The CDRA operates cyclically using me four beds to achieve a continuous removal process with simultaneous adsorption and regeneration of desiccant beds and carbon dioxide adsorbent beds. The 4BMS design is completely regenerative and has no scheduled maintenance requirements during the entire MTC phase of station operations.
To date 4BMS technology has been used in four generations of development testing. They are the NASA Core Module Integration System (CMIS), the Boeing Comparative Test, the Boeing Pre-development Operational Systems Test (POST), (1) and Subcontractor testing at AlliedSignal. The molecular sieve material has also successfully operated during the entire Skylab program removing carbon dioxide and humidity from the Skylab habitable atmosphere (2).
SSF is being designed for a crew of four astronauts with scarring in place for a closed loop AR, and to allow growth to the Eight Man Crew Capability (EMCC) configuration. The carbon dioxide removal function must remove experiment animal carbon dioxide at EMCC as well as crew metabolic carbon dioxide and store it for subsequent conversion in the closed loop AR carbon dioxide reduction system.
The MTC CDRA Normal mode of operation will remove 0.17 kg/hr of carbon dioxide (nominal 4-person generation rate) with an inlet carbon dioxide partial pressure of 3.0 mm Hg and a cabin pressure of 99.9-104.8 kPa. The CDRA has the ability to adjust the removal rate by +/-10% resulting in an effective range of 0.15 to 0.19 kg/hr.
The MTC CDRA Degraded mode of operation will remove 0.33 kg/hr of carbon dioxide (nominal 8-person generation rate) with an inlet carbon dioxide partial pressure of 6.0 mm Hg and a cabin pressure of 99.9-104.8 kPa. The Degraded mode also has the capacity to effective range of 0.30 - 0.36 kg/hr.

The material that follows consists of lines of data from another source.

{"formula": "the reaction Rh(EtCp)(cod)* + O* → Rh(cyclo[CH2CH2CHCHCH2CHCHCH])(EtCp)* + OH* on Rh(211)", "case": "cod: 1,5-cyclooctadiene", "xc": "harmonic transition-state theory on RPBE//rev-vdW-DF2", "log10 of the forward rate constant in s⁻¹ (200 °C, per site at unit coverages)": 5.0, "log10 of the forward rate constant in s⁻¹ (300 °C, per site at unit coverages)": 6.5, "log10 of the forward rate constant in s⁻¹ (400 °C, per site at unit coverages)": 7.6, "log10 of the backward rate constant in s⁻¹ (300 °C, per site at unit coverages)": -2.5}
{"formula": "model 2 of an amorphous SiO2 film on amorphous InGaZnO4", "case": "added F atom (bonded to 1 Zn at 2.05 Å and 1 In at 2.19 Å with an angle of 107°; 1.1 Å into the amorphous InGaZnO4 from the interface) at an O vacancy with added 2 F (charge 0; 2.0 Å into the amorphous InGaZnO4 from the interface) in a stack", "xc": "HSE06 ΔSCF", "remark": "atoms' shifts narrowly missed their lab check; one small model of the interface", "core-level F 1s binding energy (from the valence band maximum of amorphous InGaZnO4, calibrated to one measured line) [eV]": 682.18}
{"formula": "SiCl2F(ads) → SiClF(ads) + Cl(ads) on NiSi(111) with mixed Ni/Si termination", "xc": "harmonic transition-state theory on r²SCAN+rVV10//rev-vdW-DF2", "remark": "the same calculation in rev-vdW-DF2 missed its lab check on barriers", "log10 of the forward rate constant in s⁻¹ (200 °C)": 10.4, "log10 of the forward rate constant in s⁻¹ (300 °C)": 10.8, "log10 of the forward rate constant in s⁻¹ (400 °C)": 11.1, "log10 of the backward rate constant in s⁻¹ (300 °C, per site at unit coverages)": 5.3}
{"formula": "gas-phase reaction Al(CH3CH(CH2)CH3)2(CH3) → Al(CH3CH(CH2)CH3)(CH3)2 + CH3CHCH2", "xc": "PBE0-D3(BJ)", "remark": "not checked against measurements", "reaction enthalpy at 298 K [kJ/mol]": 88.5, "reaction entropy at 298 K and 1 bar [J/(mol K)]": 195}
{"formula": "P_Sc in Al3Sc(111) (Al/Sc-terminated, site depth 2.6 Å)", "case": "P moves off-site on relaxation", "xc": "rev-vdW-DF2", "remark": "this method missed its lab check on pure metals", "substitution energy (P taken from gaseous PH3 minus 3/2 H2, Sc returned to solid Sc) [eV]": 1.72, "segregation energy (from the like site 4.9 Å deep, negative if this site is favored) [eV]": -0.60}
{"formula": "ISF on (111) in a chemically disordered fcc Cu0.5Pd0.5 alloy", "case": "no segregation", "xc": "DFT-r2SCAN", "remark": "rough", "expansion normal to the fault [Å]": 0.03}
{"formula": "gas-phase dissociative ionization e⁻ + GaMe(NEt2) → Ga(NEt2)⁺ + CH3 + 2 e⁻", "xc": "ωB97M-V//ωB97X-D3(BJ)", "remark": "not checked against measurements", "thermochemical threshold energy at 0 K [eV]": 8.25}
{"formula": "corundum (Al2O3)", "case": "C replacing Al, 1E20 defects/cm3 of charge +1, C relaxes away from the ideal site, no phonon scattering by carriers, direction-averaged", "xc": "HSE06 (partly with r²SCAN force constants) + T-matrix and Boltzmann transport", "remark": "the same calculation in r2SCAN missed its lab check on dopants that give free carriers; the defect's scattering is probably a little low", "lattice thermal conductivity at 200 K [W/(m K)]": 48.5, "lattice thermal conductivity at 400 K [W/(m K)]": 21.3, "lattice thermal conductivity at 600 K [W/(m K)]": 14.4}
{"formula": "CH_Se substitutional complex in monolayer 1T-PtSe2 without substrate", "xc": "r²SCAN+rVV10", "remark": "such values missed their lab check", "transition level above valence band (+1/0) [eV]": -0.14, "transition level below conduction band (+1/0) [eV]": 1.71, "transition level relative to the vacuum level (+1/0) [eV]": -6.09, "transition level above valence band (0/-1) [eV]": 0.69, "transition level below conduction band (0/-1) [eV]": 0.89, "transition level relative to the vacuum level (0/-1) [eV]": -5.26}
{"formula": "ferroelectric orthorhombic HfO2", "case": "Nb replacing Hf", "xc": "DFT-HSE06", "remark": "this method missed its lab check on levels", "emission width at 300 K (hole capture at charge 0) [eV]": 0.67}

This paper will discuss the technology and operation of the MTC open loop CDRA, its functional interfaces within AR, ECLSS, and SSF, scars for growth to the closed loop CDRA operation, and specific performance attributes of the flight hardware design that is expected to be launched with the U.S. Laboratory A module on Mission Build (MB) flight six in 1996.